This edit is about confirming is the "start_params" can feed into the results as below -:
A,independent_col_indexes=independent_columns(train_cols.as_matrix(columns=None))
A2=pd.DataFrame(A, columns=train_cols.columns[independent_col_indexes])
m = smf.Logit(data['event_custom'], A2,missing='drop')
#m = smf.Logit(data['event_custom'], train_cols,missing='drop')#,method='nm').fit()#This doesnt work, so tried 'nm' which work, but used lasso, as nm did not converge.
test_scores=m.fit_regularized(start_params=None, method='l1', maxiter='defined_by_method', full_output=1, disp=1, callback=None, alpha=0, \
trim_mode='auto', auto_trim_tol=0.01, size_trim_tol=0.0001, qc_tol=0.03)

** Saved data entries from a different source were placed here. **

First-principles data

a-InGaZnO4 at a low density of 5.53 g/cm³, Zn atom (bonded to 3 O; 2.66 Å from the defect) at an O vacancy holding one H (charge -1; as H on metal; the missing O was bonded to 1 Ga and 3 Zn; nearest metals Zn at 2.0 Å, Ga at 2.2 Å, Zn at 2.5 Å, Zn at 2.5 Å and Zn at 2.7 Å); LAK on r²SCAN geometries (remark: such values missed their lab check; a learned potential made the glass; it may ionize in a larger cell; metals trap two of the electrons, and in HSE06 such forms are almost never as stable as charge +1); QCC C_Q for Zn-67: -18.4 MHz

Computed values

- CaIr3 (space group P3m1): DFT (r2SCAN) volume per atom 17.3 Å³/atom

Compound  Space group  Case  Theory  Remark  Calculated direct gap E_g,dir [eV]
tetragonal BiGaPd2Ti2 (1 1 0) surface  No. 122  4.3 Å film  DFT-HSE06  -  0.322
orthorhombic ordered InP0.25As0.75  No. 31  -  DFT-HSE06  -  0.531
hexagonal Ga2CuInO4 (11-20) surface  No. 187  6.0 Å film  DFT-HSE06  doubtful: the cells may differ in a second way, such as a distortion that only some of them made, so their differences needn't come from the stated change  0.529
monoclinic CdMg2Se3 (0 1 0) surface  No. 9  12.7 Å film  TASK  -  3.793
BaSrZnP2  Cmc21  (100) surface, 4.2 Å film  sX-LDA  -  1.190
rhombohedral InZnAsSe (11-20) surface  No. 160  4.2 Å film  HISS  -  2.947
Fr2Te3  Cmc21  -  HSE12  -  1.595
orthorhombic barium zincate (BaZnO2)  No. 62  -  DFT-HSE06  -  3.917
CdZn3Te4  R3m  (11-20) surface, 4.4 Å film  DFT-HSE06  -  3.068
BaSr2O3  Immm  -  HISS  -  4.610
monoclinic Zn3CdS3Te (0 1 0) surface  No. 8  9.9 Å film  DFT-PBEsol  -  1.709
trigonal ordered HfS1.5Se0.5  No. 164  -  DFT (LDA)  -  0.688
monoclinic TiK2Br4I2 (0 0 1) surface  No. 12  6.2 Å film  DFT-HSE06  -  2.376
orthorhombic indium tantalate (InTaO4)  No. 65  (1 0 0) slab, 10.1 Å film  DFT-HSE06  -  1.234
cubic IrAgCs2Cl6 (1 1 0) surface  No. 225  7.1 Å film  sX-LDA  -  2.264
monoclinic TaLi2O3  No. 12  -  TASK  -  1.499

Computed values

magnesium sulfide (100) [Fm-3m] deposited on hafnium oxide (001) [Pbca], coincidence cell 2 by r2SCAN+rVV10 -> work of separation (WoS) 1.48 J m⁻², minimum distance across the interface d$_{min}$ 1.98 Å, interfacial dipole shift -1.31 eV
platinum(110) [Fm-3m] deposited on titanium hydride (112) [I4/mmm], coincidence cell 4 by r2SCAN+rVV10 -> work of separation (WoS) 4.08 J m⁻², minimum distance across the interface d$_{min}$ 1.65 Å, interfacial contact potential 2.19 eV
copper aluminum diselenide (110) [I-42d] covered by iron(110) [Im-3m] by r2SCAN+rVV10 with HSE06 band edges (remark: this method failed a lab check: a barrier's change between two metals on one substrate) -> n-SBH 0.798 eV, p-SBH 1.51 eV
film of calcium molybdate (001) [I4$_1$/a] on potassium tetrachloropalladate(II) (001) [P4/mmm] by r2SCAN+rVV10 with HSE06 band edges -> valence band lineup (CaMoO$_4$ measured from K$_2$PdCl$_4$) -3.32 eV, conduction band lineup (CaMoO$_4$ measured from K$_2$PdCl$_4$) -1.55 eV
potassium fluoride (100) [Fm-3m] deposited on arsenic pentoxide (100) [P2$_1$2$_1$2$_1$] by r2SCAN+rVV10 -> minimum distance across the interface d$_{min}$ 1.76 Å, interfacial dipole shift -2.12 eV
HgTe [P3221] by derived from HSE06 and from an estimate of the branch point (r2SCAN+rVV10) -> E$_{BP}$ − E$_{CBM}$ (shifted) -0.76 eV
calcium selenide (100) [Fm-3m] deposited on RbLuSe$_2$(0001) [R-3m] by r2SCAN+rVV10 -> work of separation (WoS) 0.166 J m⁻², minimum distance across the interface d$_{min}$ 3.59 Å, interfacial dipole shift 0.618 eV
zinc selenide (111)B [F-43m] covered by PtIn$_2$(111) [Fm-3m], coincidence cell 3 by r2SCAN+rVV10 with HSE06 band edges (remark: this method failed a lab check: a barrier's change between two metals on one substrate) -> n-SBH 1.05 eV, p-SBH 1.29 eV
BeGa$_2$SnP$_4$ [I-4, no. 82] by DFT-r2SCAN -> strain ε of the best symmetry-retaining coincidence lattice with Si(001) 0.1 %, minimum matching area on Si(001) within 2% lattice mismatch 30 Å², misfit strain for the best simple symmetry-preserving match to Si(001) 0.1 %, misfit strain for the best simple lattice match to Si(001) 0.1 %
film of cuprous oxide (110) [Pn-3m] on zinc gallate (110) [Fd-3m] by r2SCAN+rVV10 with HSE06 band edges -> valence band lineup (Cu$_2$O measured from ZnGa$_2$O$_4$) 2.93 eV, conduction band lineup (Cu$_2$O measured from ZnGa$_2$O$_4$) 0.459 eV
monolayer indium monoselenide/platinum(111) by r2SCAN+rVV10 -> unrelaxed interfacial cleavage energy 0.944 J m⁻², vertical separation d$_z$ at the interface 2.43 Å, contact work function 5.86 eV, sheet-induced vacuum level shift -1.12 eV
Sr$_2$Cd$_2$SbAsF$_2$ [Pmma, no. 51] by r2SCAN+rVV10 -> formation energy per atom -2.02 eV atom⁻¹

a_good_looking_previous_result.params=test_scores.params #storing the parameters of pass1 to feed into pass2
test_scores.params
bidfloor_Quartile_modified_binned_0 0.305765
connectiontype_binned_0 -0.436798
day_custom_binned_Fri -0.040269
day_custom_binned_Mon 0.138599
day_custom_binned_Sat -0.319997
day_custom_binned_Sun -0.236507
day_custom_binned_Thu -0.058922
user_agent_device_family_binned_iPad -10.793270
user_agent_device_family_binned_iPhone -8.483099
user_agent_masterclass_binned_apple 9.038889
user_agent_masterclass_binned_generic -0.760297
user_agent_masterclass_binned_samsung -0.063522
log_height_width 0.593199
log_height_width_ScreenResolution -0.520836
productivity -1.495373
games 0.706340
entertainment -1.806886
IAB24 2.531467
IAB17 0.650327
IAB14 0.414031
utilities 9.968253
IAB1 1.850786
social_networking -2.814148
IAB3 -9.230780
music 0.019584
IAB9 -0.415559
C(time_day_modified)[(6, 12]]:C(country)[AUS] -0.103003
C(time_day_modified)[(0, 6]]:C(country)[HKG] 0.769272
C(time_day_modified)[(6, 12]]:C(country)[HKG] 0.406882
C(time_day_modified)[(0, 6]]:C(country)[IDN] 0.073306
C(time_day_modified)[(6, 12]]:C(country)[IDN] -0.207568
C(time_day_modified)[(0, 6]]:C(country)[IND] 0.033370
... more params here
Now on a different dataset(pass2, for indexing), I model the same as below -:
ie. I read a new dataframe, do all the variable transformation and then model via Logit as earlier .
m_pass2 = smf.Logit(data['event_custom'], A2_pass2,missing='drop')
test_scores_pass2=m_pass2.fit_regularized(start_params=a_good_looking_previous_result.params, method='l1', maxiter='defined_by_method', full_output=1, disp=1, callback=None, alpha=0, \
trim_mode='auto', auto_trim_tol=0.01, size_trim_tol=0.0001, qc_tol=0.03)
and, possibly keep iterating by picking up "start_params" from earlier passes.
Several points to this:
You need tol > 0 to detect near perfect collinearity, which might also cause numerical problems in later calculations.
Check the number of columns of A2 to see whether a column has really be dropped.
Logit needs to do some non-linear calculations with the exog, so even if the design matrix is not very close to perfect collinearity, the transformed variables for the log-likelihood, derivative or Hessian calculations might still end up being with numerical problems, like singular Hessian.
(All these are floating point problems when we work near floating point precision, 1e-15, 1e-16. There are sometimes differences in the default thresholds for matrix_rank and similar linalg functions which can imply that in some edge cases one function identifies it as singular and another one doesn't.)
The default optimization method for the discrete models including Logit is a simple Newton method, which is fast in reasonably nice cases, but can fail in cases that are badly conditioned. You could try one of the other optimizers which will be one of those in scipy.optimize, method='nm' is usually very robust but slow, method='bfgs' works well in many cases but also can run into convergence problems.
Nevertheless, even when one of the other optimization methods succeeds, it is still necessary to inspect the results. More often than not, a failure with one method means that the model or estimation problem might not be well defined.
A good way to check whether it is just a problem with bad starting values or a specification problem is to run method='nm' first and then run one of the more accurate methods like newton or bfgs using the nm estimate as starting value, and see whether it succeeds from good starting values.